In the recently decided matter of De Melin v Road Accident Fund 2013 JDR 2656 (GSJ) the South Gauteng High Court was faced with deciding whether loss of earnings / earning capacity can be claimed in instances where a plaintiff is still employed, out of sympathy, and being paid his former salary even though he can no longer perform his work and has effectively been replaced.
The plaintiff, a butchery manager at a large manufacturer of biltong products owned by his wife and her two brothers, was injured in a collision with a motor vehicle. Prior to the collision the plaintiff was healthy, fit and of average mental functioning and he was inter alia tasked with production and spice control, ordering stock and managing staff at the butchery. At the time of the collision the plaintiff was earning R20 000.00 per month.
The plaintiff sustained a significant head injury during the collision and suffered on-going neurocognitive and psychological sequelae as a result. The neurological damage was regarded as permanent and it was agreed between the parties that the plaintiff is no longer employable in the open labour market. The family business, however, kept him on after the accident and paid him the same salary, out of sympathy, despite the fact that he had essentially been replaced by a butcher / production manager and a floor supervisor.
The parties agreed, prior to the matter proceeding to trial, that the Road Accident Fund (hereinafter referred to as “the Fund”) would be liable for 50% of the plaintiff’s proven damages.
The Court accepted that, bearing in mind the fact that that the plaintiff lost his ability to smell and taste, as well as his memory and other cognitive functions, coupled with the fact that he had effectively been replaced by two new employees who were paid a total of R30 000.00 per month, the plaintiff’s employment was sympathetically tolerated within the family business rather than contributing meaningfully thereto.
The two issues in dispute between the parties were as follows:
1. Whether, having regard to the fact that the plaintiff is still receiving his salary, it can be said that he has suffered and will continue to suffer any loss of income or earning capacity.
2. If any calculation in respect of loss of earnings must take into account the contention of the Fund’s industrial psychologist that the plaintiff was being paid more than he was worth prior to the accident because he was employed in the family business.
In respect of the first point of dispute, the plaintiff’s counsel contended that the plaintiff has “sympathetic employment” and that this cannot affect his claim for future loss of earnings / loss of earnings capacity. The Court was referred to the matter of Santam Versekeringsmaatskappy BPK v Byleveldt 1973 (2) SA 146 (A) in which it was held that when an employee was paid purely on compassionate grounds at a time when he could contribute nothing to the business, such salary is not taken into account when dealing with the plaintiff’s claim for loss of earnings.
The Fund’s counsel relied on the Supreme Court of Appeal decision of Rudman v The Road Accident Fund 2003 (2) SA 234 (SCA). The Court, however, found that the facts of the Rudman matter are distinguishable from the facts of the present matter in that in the Rudman matter there was evidence that the company may have suffered a temporary loss but no evidence that this affected the plaintiff’s income.
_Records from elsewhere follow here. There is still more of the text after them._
{"compound": "ZnAl₂Se₄", "space_group": "#121", "system": "(110) plane strained biaxially by +1%", "method": "PET-MAD-S 1.6+D3(BJ) (machine-learned potential)", "remark": "without LO-TO splitting", "top optical phonon [cm⁻¹]": 413}
{"compound": "D022 NbPd₃", "method": "PET-MAD-S 1.6 (machine-learned potential)", "remark": "without LO-TO splitting", "top optical phonon [cm⁻¹]": 205}
{"compound": "TiCuZnAl", "space_group": "#47", "system": "lattice fixed to that of TiAuZnAl", "method": "PET-OMat-S (machine-learned potential)", "remark": "without LO-TO splitting", "top optical phonon [cm⁻¹]": 293}
{"compound": "HfRhAu₂", "space_group": "#123", "method": "PET-OMat-S (machine-learned potential)", "remark": "without LO-TO splitting", "top optical phonon [cm⁻¹]": 172}
{"compound": "TaPt", "space_group": "P4/mmm", "method": "hybrid DFT (HSE06)", "remark": "without LO-TO splitting", "top optical phonon [cm⁻¹]": 162}
{"compound": "SiO2", "space_group": "Pna21", "method": "DFT (PBEsol)", "remark": "without LO-TO splitting", "top optical phonon [cm⁻¹]": 1175, "measured": "SiO2 (P42/mnm): highest zone-centre phonon = 966.2 cm⁻¹ (Raman)"}
{"compound": "Sn₃S₂Se₄", "space_group": "#164", "method": "DFT (LDA)", "remark": "without LO-TO splitting", "top optical phonon [cm⁻¹]": 327}
{"compound": "Cs₃KRb₂Au₃Br₃", "space_group": "#8", "system": "lattice fixed to that of Cs₃KRb₂Au₃Cl₃", "method": "DFT (PBEsol)", "remark": "without LO-TO splitting", "top optical phonon [cm⁻¹]": 117}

Simulation summary

Calculations on Ag6NiRh2Au3 [Cmmm] with AM05 (remark: doubtful: it includes the strain energy of another functional's geometry) yield an Ag2NiAu–Ag2RhAu mixing energy (P4/mmm endmembers as reference) of 7.366 meV/atom.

Compound	Space group	Case	Theory	Remark	Result	measured
HfZr₂V₂N₅	R3̄m	+1.5% (112̄0) biaxial strain	PET-MAD-S 1.6 (machine-learned potential)	-	V/N 10.8 Å³ per atom	-
HgZnSSe	R3m	-	RPBE	-	lowest optical-branch frequency at the BZ center (negative for an imaginary mode) 36.31 1/cm	-
HfTa₂Nb₂N₅	I4mm	-	DFT (PBEsol)	-	lowest optical-branch frequency at the BZ center (negative for an imaginary mode) 53.63 1/cm	-
InGaNSb	P3m1	+1% (0001) biaxial strain	DFT (LDA)	-	D(E) averaged from about 0.2 eV below to about 0.2 eV above E_F 0.206 states/eV per atom	-
Sb₂Sr₂CaFe₂O₈	I4/mmm	-	hybrid DFT (HSE06)	-	highest spin magnetic moment among all atomic sites 3.406 μB	-
MoAg	Cmmm	-	DFT (PBEsol)	-	D(E) averaged from about 0.2 eV below to about 0.2 eV above E_F 0.654 states/eV per atom; average electron speed at the Fermi level 5.909 10⁵ m/s; G_VRH 55.95 GPa; VRH Young's modulus 153.3 GPa	-
SrBa₂F₆	P3̄m1	-	revPBE+D3(BJ)	doubtful	orientationally averaged effective hole mass (harmonic average) 5.234 m_e	-
copper gallium sulfide	P3m1	-	DFT (PBEsol)	-	unit-cell parameter a 3.726 Å; unit-cell edge length c 6.132 Å; mass per unit volume 4.445 g/cm^3; longest S bond length in the first coordination shell 2.384 Å	CuGaS2 (gallite, I-42d): density = 4.35 g/cm³ (calculated from X-ray cell)
B2 cobalt aluminide	-	+2% (001) biaxial strain	EAM (force field)	-	lowest optical-branch frequency at the BZ center (negative for an imaginary mode) 281.6 1/cm	-
ZrSF₂	P4/mmm	-	DFT (r2SCAN)	doubtful	V/N 21.3 Å³ per atom	-
Ni₂AuSb	Fm3̄m	-	SCAN	-	D(E) averaged from about 0.2 eV below to about 0.2 eV above E_F 0.583 states/eV per atom; average electron speed at the Fermi level 5.725 10⁵ m/s	-
α-W2C	P-3m1	-	PET-OMAD-S (machine-learned potential)	-	G_VRH 114.5 GPa; VRH Young's modulus 305.8 GPa; relative total energy (Pbcn phase taken as zero) 59.62 meV atom⁻¹; ν_VRH 0.336; polycrystalline longitudinal elastic wave velocity v_l 5.218 km s⁻¹; transverse sound velocity v_t of the polycrystalline aggregate 2.594 km s⁻¹	W2C (P-31m): Poisson's ratio = 0.286 (polycrystal); W2C (hexagonal): Young's modulus = 417 GPa
NbMoIrAg	Pmm2	-	DFT (PBE)	doubtful	average electron speed at the Fermi level 3.729 10⁵ m/s	-
Ag₂GaAlS₄	I4̄	+2.4% biaxial (001) strain at constant perpendicular cell length	DFT (PBE)	-	calculated E_gap 1.34 eV	-
LuCdSn	F4̄3m	-	optB88-vdW	-	D(E) averaged from about 0.2 eV below to about 0.2 eV above E_F 0.671 states/eV per atom; average electron speed at the Fermi level 5.855 10⁵ m/s	-
Ge₄C	Imma	-	DFT (r2SCAN)	-	D(E) averaged from about 0.2 eV below to about 0.2 eV above E_F 0.162 states/eV per atom	-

First-principles data

With HSE, we obtain for In2AlGaS4 [I-42m] a modulus of rigidity (Hill average) of 25.93 GPa, a VRH Young's modulus of 63.15 GPa, a c11 of 67.53 GPa, a c12 of 21.91 GPa, a c13 of 10.62 GPa and a c33 of 120.2 GPa.
With GGA-PBEsol, we obtain for CdMnSe2 [Pmm2] (remark: not the ground state) a modulus of rigidity (Hill average) of 13.82 GPa, a VRH Young's modulus of 38.23 GPa, a largest local spin magnetic moment μ_spin of 4.354 Bohr magnetons, a polycrystalline Poisson's ratio ν (Hill average) of 0.383, a polycrystalline P-wave velocity of 3.767 km/s and a polycrystalline shear wave velocity of 1.639 km/s.
With MACE-MPA-0 (machine-learned potential), we obtain for Ru2IrSi3 [P4/mmm] a modulus of rigidity (Hill average) of 83.12 GPa, a VRH Young's modulus of 228.5 GPa, a c11 of 445.2 GPa, a c12 of 227.5 GPa, a c13 of 225.4 GPa and a c33 of 485.7 GPa.
Calculations on Sr3STe2 [P-3m1] with GGA-PBEsol yield a modulus of rigidity (Hill average) of 24.96 GPa, a VRH Young's modulus of 62.08 GPa, a c11 of 70.55 GPa, a c12 of 21.78 GPa and a c13 of 28.56 GPa.
With PET-OMat-S (machine-learned potential), we obtain for MoAg3 [Pmmm] a modulus of rigidity (Hill average) of 45.19 GPa, a VRH Young's modulus of 120.0 GPa, a polycrystalline Poisson's ratio ν (Hill average) of 0.328, a polycrystalline P-wave velocity of 4.167 km/s, a polycrystalline shear wave velocity of 2.110 km/s and an elastic Debye temperature θD of 273.0 K.
With PET-OMat-S (machine-learned potential), we obtain for PdNiB2 [Pmn21] a modulus of rigidity (Hill average) of 60.36 GPa, a VRH Young's modulus of 165.7 GPa, a polycrystalline Poisson's ratio ν (Hill average) of 0.372, a polycrystalline P-wave velocity of 5.982 km/s, a polycrystalline shear wave velocity of 2.696 km/s and an elastic Debye temperature θD of 429.9 K.
Calculations on Au4Pd3 [I4/mmm] with SevenNet-l3i5 (machine-learned potential) yield a modulus of rigidity (Hill average) of 27.67 GPa, a VRH Young's modulus of 77.61 GPa, a c11 of 175.7 GPa, a c12 of 94.53 GPa, a c13 of 125.6 GPa and a c33 of 154.6 GPa.
Calculations on Ta6AlGa [Pm-3] with MACE-MPA-0 (machine-learned potential) yield a modulus of rigidity (Hill average) of 75.26 GPa, a VRH Young's modulus of 190.0 GPa, a c11 of 258.0 GPa, a c12 of 70.98 GPa, a c44 of 65.07 GPa and a polycrystalline Poisson's ratio ν (Hill average) of 0.262.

r²SCAN predicts that Cs<sub>4</sub>BeGa<sub>3</sub>Ti<sub>3</sub>O<sub>16</sub>As (P1) has a shear modulus of 17 GPa and a Young's modulus of 45 GPa.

The plaintiff in the Rudman matter was a director, shareholder and trustee and received his income as of right. He was also still capable of performing his real function at the company and it was not shown that he had, personally, suffered any diminution of his patrimony.
The Court accordingly applied the principles set down in the Byleveldt matter bearing in mind the following:
1. The plaintiff in the present matter did not receive his income as of right;
2. His loss had a direct impact on his patrimony;
3. He has, in effect, been replaced and is being paid purely on the basis of sympathetic employment;
4. The plaintiff ran the risk of suffering a loss of earnings in future as it was established during the trial that there might well come a time when the well-being of the business would require the termination of his employment.
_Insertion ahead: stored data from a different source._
A neutral missing Li atom ($\mathrm{V_{Li}}$) (site 2 of 2) in Li$_3$Sb (Pm$\bar{3}$m) (periodic cell with 32 atoms) was studied in r2SCAN, where its DOS within ~0.4 eV of E$_F$ equals 0.377 states/eV per atom. S substituting for C in Hf5C2N3 (C2/m) (1 in 6) was studied in rev-vdW-DF2 (remark: doubtful: it includes the strain energy of another functional's geometry), where its energy of substitution equals 0.26 eV. Within WC, the (100) face of MoNi$_3$ (Pmmn) (8.5 Å thick film) is found to have a DOS within ~0.2 eV of E$_F$ of 0.940 states/eV per atom. HfMoN$_2$O$_2$ (C2/m) was studied in PBEsol, where its effective mass of electrons equals 0.70 m0.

DFT results

Crystal & Theory & Theoretical functional's gap in the α-NaFeO2-type form [eV] \\
\hline
chalcopyrite cadmium tin arsenide & the relaxation of a second structure type (r²SCAN) & 0.00 \\
chalcopyrite TlCuS$_{2}$ & the relaxation of a second structure type (r²SCAN) & 0.00 \\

Computed values

r2SCAN+D4 gives Ga substituting for Si (site 1 of 2) in two-layer pseudowollastonite (CaSiO3) (space group C2/c) (1 in 6) a net spin moment of the cell of 1 μB and a largest spin moment on one atom of 0.251 μB.
DFT (r2SCAN) predicts that P substituting for O (1-fold site) in alpha-V2O5 (space group Pmmn) (1 in 20) has a net spin moment of the cell of 5 μB.
BLYP+D3 gives neutral Te on the Br site in rhombohedral Sr2TeBr2 (space group No. 166) (periodic cell with 35 atoms) a net spin moment of the cell of 1 μB and a largest spin moment on one atom of 0.693 μB.
r2SCAN+D3(BJ) gives F substituting for O (site 2 of 3) in AgInSe2O8 (space group C2/m) (1 in 32) a net spin moment of the cell of 1 μB and a largest spin moment on one atom of 0.385 μB.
Simulation summary

compound, symmetry, case, method, result
RhIr2NbO8, Imm2, -, LAK, density of states within about 0.4 eV of the Fermi level 0.327 states/eV per atom
MgZn2O3, Cmc21, +3% [010]/[100] shear strain, LDA+U, electron effective mass 0.27 m_e
PtIrNiAl, R3m, -, SevenNet-l3i5 (machine-learned potential), elastic constant C11 290.0 GPa; elastic constant C12 281.6 GPa; elastic constant C13 158.2 GPa; elastic constant C33 262.4 GPa; elastic constant C44 6.08 GPa
K2Zn6O7, P42/mnm, -0.75% (100) biaxial strain, r2SCAN meta-GGA, "energy relative to the unstrained cell -0.695 meV/atom; mean in-plane stress, positive in tension -1.072 GPa"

DFT results

HSE06 run on Si-I, H interstitial defect neighboring an O interstitial defect, 0 charge state, S = 1/2, symmetry close to Cs (remark: this charge is never the stable one; probably depends on the cell's size) finished: integrated spin density summed over all H sites = 0.06 electrons, integrated spin density summed over all O sites = 0.01 electrons, integrated spin density summed over all Si sites = 0.92 electrons
r2SCAN ΔSCF on r2SCAN+rVV10 geometries run on bare amorphous InGaZnO4, F atom (in ClF2; bonded to Cl) of reacted ClF3 (split into ClF2 (on In and O) and F (on Zn)), coverage 0.86 per nm² (remark: not checked against measurements; one small patch, and a learned potential made the glass; other products may be lower; less sure, as electrons probably drifted into a level that the hole pulls down) finished: F 1s BE shift (ref. average of the inequivalent Cl-bonded F atoms in ClF3 gas) = -0.98 eV, final-state (screening) part of the F 1s shift (relative to F bonded to Cl in gaseous ClF3, the mean over its unlike such atoms) = -1.90 eV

DFT results

Task: estimate the GGA-PBE result for VW2NbS8 in Pmm2.
Answer: density of states within about 0.4 eV of the Fermi level 0.295 states/eV per atom and spin polarisation near the Fermi level -15.24 %

Q: What does LDA give for BAl3As4 in Amm2 (+3% biaxial strain in the (100) plane) (remark: doubtful: the gap is so narrow that the bands may be crossed or inverted)?
A: The calculated band gap is 0.11 eV.

Q: What does r²SCAN give for trigonal Al3 La2 O9 Y1 in P3̄m1 (+1.6% uniaxial strain along [11-20])?
A: The hole mass (harmonic mean over directions) is 0.877 m_e, the energy relative to the unstrained cell is 3.036 meV/atom and the uniaxial stress, positive in tension is 5.681 GPa.

Q: What does GGA-PBEsol give for TiCrC2 in R-3m (+1% biaxial strain in the (0001) plane)?
A: The strain normal to the (0001) plane is -0.624 %.

Task: estimate the GGA-PBEsol result for GaTaC2 in P63mc.
Answer: hole mass (harmonic mean over directions) 0.975 m_e

Q: What does GGA-PBE give for beta-Cu₂P₂O₇ in C2/m (at 3 GPa)?
A: The magnetic moment is 0.00 μB/atom.

Q: What does GGA-PBE give for cubic perovskite PbTiO₃ (started as Pm-3m)?
A: The shear modulus (Hill average) is 90.98 GPa, the Young's modulus (Hill average) is 232.1 GPa, the energy relative to the P4mm structure is 41.11 meV/atom, the Poisson's ratio (Hill average) is 0.276 and the longitudinal speed of sound in a polycrystal is 6.041 km/s.
In experiments on PbTiO3 (P4mm), the Young's modulus is 81 GPa (298 K). In experiments on PbTiO3 (perovskite, P4mm), the Poisson's ratio is 0.2 (ceramic, approximate).

Q: What does LDA give for tetragonal N1 O2 Sb1 Sr1 in I4/mcm (remark: doubtful)?
A: The density of states within about 0.4 eV of the Fermi level is 0.149 states/eV per atom.

Task: estimate the GGA-PBEsol result for tetragonal ordered Ta₀.₆Nb₀.₄Ru in P4/mmm (-3% biaxial strain in the (110) plane).
Answer: lattice constant a 3.038 Å, lattice constant c 16.45 Å, density 13.53 g/cm³, mean distance to the nearest neighbour 2.625 Å, shortest distance from Ru to its first shell of neighbours 2.598 Å and longest distance from Ru to its first shell of neighbours 3.169 Å

Task: estimate the r²SCAN result for monoclinic ordered Sc₀.₈In₀.₂N in C2/m.
Answer: calculated smallest direct gap 1.672 eV

Q: What does GGA-PBEsol give for Zn5STe4 in R3m (+1.2% biaxial strain in the (0001) plane)?
A: The calculated band gap is 0.53 eV.

Q: What does GGA-PBE give for KLiTa2O6 in R3?
A: The lattice constant a is 5.631 Å, the lattice constant c is 14.09 Å, the density is 6.490 g/cm³ and the mean distance to the nearest neighbour is 2.024 Å.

Computed values

Calculations on Ba6PbSn2 (space group P-62m) with r2SCAN+rVV10 yield a computed bandgap energy of 0.00 eV.
Calculations on Ti2MoIn (space group F-43m) with r²SCAN yield a max. atomic moment of 1.41 μB, a saturation magnetization of 0.07 T, a spin polarization ratio at the Fermi energy (absolute value) of 8 % and an energy gain of the FM state over the most stable alternative spin configuration of -40 meV per magnetic atom.
Calculations on Eu3SnI8 (space group P-3m1) with GGA-PBEsol yield an energy to promote an f electron to empty band states (Hubbard-I limit) of 2.6 eV.
With r2SCAN+rVV10, we obtain for Cs2Sn2Se2S3 (space group R3) a V/N of 35.1 Å³/atom.
Calculations on Li2B2S5 (space group Cmcm) with r²SCAN yield a shear modulus of elasticity of 9 GPa and an E of 24 GPa.
With PBE force theorem, we obtain for Ba3Ir2O9 (space group R-3m) (transition: Néel) a θ_CW (magnetic force theorem) of -264 K.
With HSE, we obtain for IrPSe (space group P213) a computed bandgap energy of 2.19 eV.
Calculations on NaVWCl6 (space group P-31c) with r2SCAN+U+rVV10 yield a formation energy per atom of -1.45 eV atom⁻¹.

Formula & Symmetry & System & Functional & Remark & Calculated band gap [eV] & lab value \\
\hline
ErWB$_4$ & #191 & - & r²SCAN & 4f levels left out & 0.00 & - \\
Sr$_2$ZrTi(BO$_3$)$_4$ & #148 & - & DD-RSH-CAM with spin-orbit coupling & - & 6.82 & - \\
cubic diamond (carbon) & - & treated as non-magnetic & r²SCAN & - & 4.36 & C (diamond, Fd-3m): band gap 5.45 eV (undoped) \\
Ca$_2$Ga$_3$Si$_3$O$_{12}$F & #11 & - & G0W0 with spin-orbit coupling & - & 6.93 & - \\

r2SCAN run on tetragonal LaCu3Zn (space group I4mm, #107) finished: Vzz at the La nucleus = -2.06 ×10²¹ V/m², lanthanum electric field gradient (EFG) asymmetry parameter = 0.00, magnitude of e²qQ/h at the La site = 10.2 MHz, highest pure quadrupole resonance frequency of lanthanum = 2.20 MHz, Vzz at the Zn nucleus = -0.01 ×10²¹ V/m²
r2SCAN run on tetragonal Pd6SnTe2 (space group I4mm, #107) finished: 4d-projected local density of states at the Fermi level per eV per palladium atom = 0.30, 5s-projected local density of states at the Fermi level per eV per tin atom = 0.028, 5p-projected local density of states at the Fermi level per eV per tin atom = 0.33, 5s-projected local density of states at the Fermi level per eV per tellurium atom = 0.022, 5p-projected local density of states at the Fermi level per eV per tellurium atom = 0.58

DFT results

When intermetallic LaIn3 [No. 221] is calculated with r2SCAN, the In 5p PDOS per atom integrated over occupied states is 1.8 and the centre of gravity of the occupied In 5p states with respect to the Fermi energy is -2.44 eV.
When O13P3RhSi2 [No. 150] is calculated with r2SCAN, the O 2p PDOS per atom integrated over occupied states is 4.9 and the O 2p-band center vs. VBM (occupied states) is -4.86 eV.
When C26H32N2NiO2S4 [No. 2] is calculated with r2SCAN+rVV10, the N 2p PDOS per atom integrated over occupied states is 3.5, the N 2p-band center vs. VBM (occupied states) is -4.18 eV, the H 1s PDOS per atom integrated over occupied states is 0.7, the H 1s-band center vs. VBM (occupied states) is -6.04 eV, the Ni 3d PDOS per atom integrated over occupied states is 8.8 and the Ni 3d-band center vs. VBM (occupied states) is -1.03 eV.
When intermetallic ScCuIn [No. 51] is calculated with r2SCAN, the In 5p PDOS per atom integrated over occupied states is 2.6 and the centre of gravity of the occupied In 5p states with respect to the Fermi energy is -2.87 eV.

In assessing the second point of dispute the Court relied on the factual scenario that, in replacing the plaintiff, the employer had to appoint two employees at a total cost of R30 000.00 per month. The Court accordingly dismissed the contention that the plaintiff was being overpaid.
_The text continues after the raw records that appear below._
Simulation summary

rhombohedral AlSbTeZn (R3m); the study of doping limits (r2SCAN+rVV10, against HSE06's band edges); depth of the n-type pinning level below the bottom of the conduction band: 0.76 eV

{"formula": "Y3RuTe2", "sg": "C2/m", "xc": "r²SCAN", "mean atomic volume [Å3/atom]": 28}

SiO2 (C2/c); GGA-PBEsol; bulk modulus K: 55 GPa; vs experiment: SiO2 (amorphous, fused quartz): bulk modulus 36.9 GPa (293 K)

Simulation summary

- K2Ti5Se8 in Pm: r2SCAN meta-GGA total magnetic moment per atom 0.1 μB per atom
Calculated properties

formula & symmetry & theory & D(E) averaged from about 0.4 eV below to about 0.4 eV above E_F [states/eV per atom] \\
\hline
Ir1 Li1 Sn4 & Fmmm & HSE & 0.177 \\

First-principles data

BrF3GeSn in P21, monoclinic / r²SCAN+rVV10 / net magnetic moment μ: 0.00 μ_B/atom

Computed values

Ba8Rh2AsP in #2 was studied in optPBE-vdW (remark: doubtful: it includes the strain energy of another functional's geometry), where its E_form equals -0.57 eV/atom.

Within HSE06, Y2ScTi3Pt3 in Amm2 (remark: doubtful: it includes the strain energy of another functional's geometry) is found to have an E_form of -0.93 eV/atom.

Within r2SCAN, Ge2Sn2SeSTe2 in Pm (remark: doubtful: it includes the strain energy of another functional's geometry) is found to have an E_form of -0.19 eV/atom.

Within PET-OMAD-S (machine-learned potential), BaZn2Sb2 in #164 is found to have an E_form of -0.48 eV/atom.

LaAg4Sn in F-43m was studied in PBEsol, where its E_form equals -0.26 eV/atom.

Within PET-OMat-S+D3(BJ) (machine-learned potential), HfSn2S4Se2 in #12 is found to have an E_form of -0.79 eV/atom.

Ti2PtGe2 in #127 was studied in r2SCAN, where its E_form equals -0.70 eV/atom.

Sc3Pd2In3 in P-62m was studied in r2SCAN, where its E_form equals -0.78 eV/atom.

Within MACE-MPA-0 (machine-learned potential), MnSnSe4 in #12 (remark: doubtful: it includes the strain energy of another functional's geometry) is found to have an E_form of -0.39 eV/atom.

Within BLYP, IrCoGe4 in #123 (remark: doubtful: it includes the strain energy of another functional's geometry) is found to have an E_form of 0.09 eV/atom.

Within r²SCAN+D3(BJ), Bi2Sb3GaTe9 in #8 is found to have an E_form of -0.18 eV/atom.

Within N12, InAl3As2Sb2 in #8 is found to have an E_form of -0.10 eV/atom.

Al2In4N4SbP in #8 was studied in vdW-DF-cx, where its E_form equals -0.29 eV/atom.

In5Ga3NAs7 in #146 was studied in PBEsol, where its E_form equals -0.04 eV/atom.

Within PBEsol, CsKSiH6 in #216 is found to have an E_form of -0.22 eV/atom.

Within r2SCAN, In8Al4P6Sb5As in #8 is found to have an E_form of -0.32 eV/atom.

Sc2Co4MgZn in #38 was studied in MACE-MPA-0 (machine-learned potential), where its E_form equals -0.13 eV/atom.

Within PBEsol, Sc4Hf5ZrCo4 in #1 is found to have an E_form of -0.25 eV/atom.

Within PET-MAD-S 1.6+D3(BJ) (machine-learned potential), Bi4SeS2Te3 in #6 is found to have an E_form of -0.40 eV/atom.

Bi2Si2O7 in #12 was studied in r2SCAN, where its E_form equals -2.24 eV/atom.

Within SOGGA, Rh2Ni3 in #71 (remark: doubtful: it includes the strain energy of another functional's geometry) is found to have an E_form of 0.07 eV/atom.

Within HSE06, YbCeSe3 in #63 (remark: doubtful: it includes the strain energy of another functional's geometry) is found to have an E_form of -1.88 eV/atom.

SrCaHgAs2 in #36 was studied in HSE06, where its E_form equals -1.02 eV/atom.

IrNi2Sb6 in P-31m was studied in MACE-MPA-0 (machine-learned potential), where its E_form equals -0.21 eV/atom.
compound  symmetry  method  width of hyperbolic range [eV]  mean interband ε2 from 800 to 2500 nm
Ta3Mo2B6  Cmmm, no. 65  r2SCAN  0.00  43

The Court thus concluded that the plaintiff was sympathetically employed and that the amount that he is earning is not to be taken into account in assessing his loss of earnings / loss of earning capacity. A contingency of 60% was applied in respect of general contingencies such as savings in travelling to and from work and the possibility of loss of income due to illness or unemployment which the plaintiff might have suffered even if the accident had not taken place. The plaintiff was accordingly awarded an amount of R1 284 185.00 in respect of loss of income / earning capacity.
This matter illustrates the factual approach that the Court will take when considering the quantum of a claim in respect of loss of earnings / earning capacity and may well be usefully applied in matters with similar facts in order to establish a claim in respect of loss of earnings.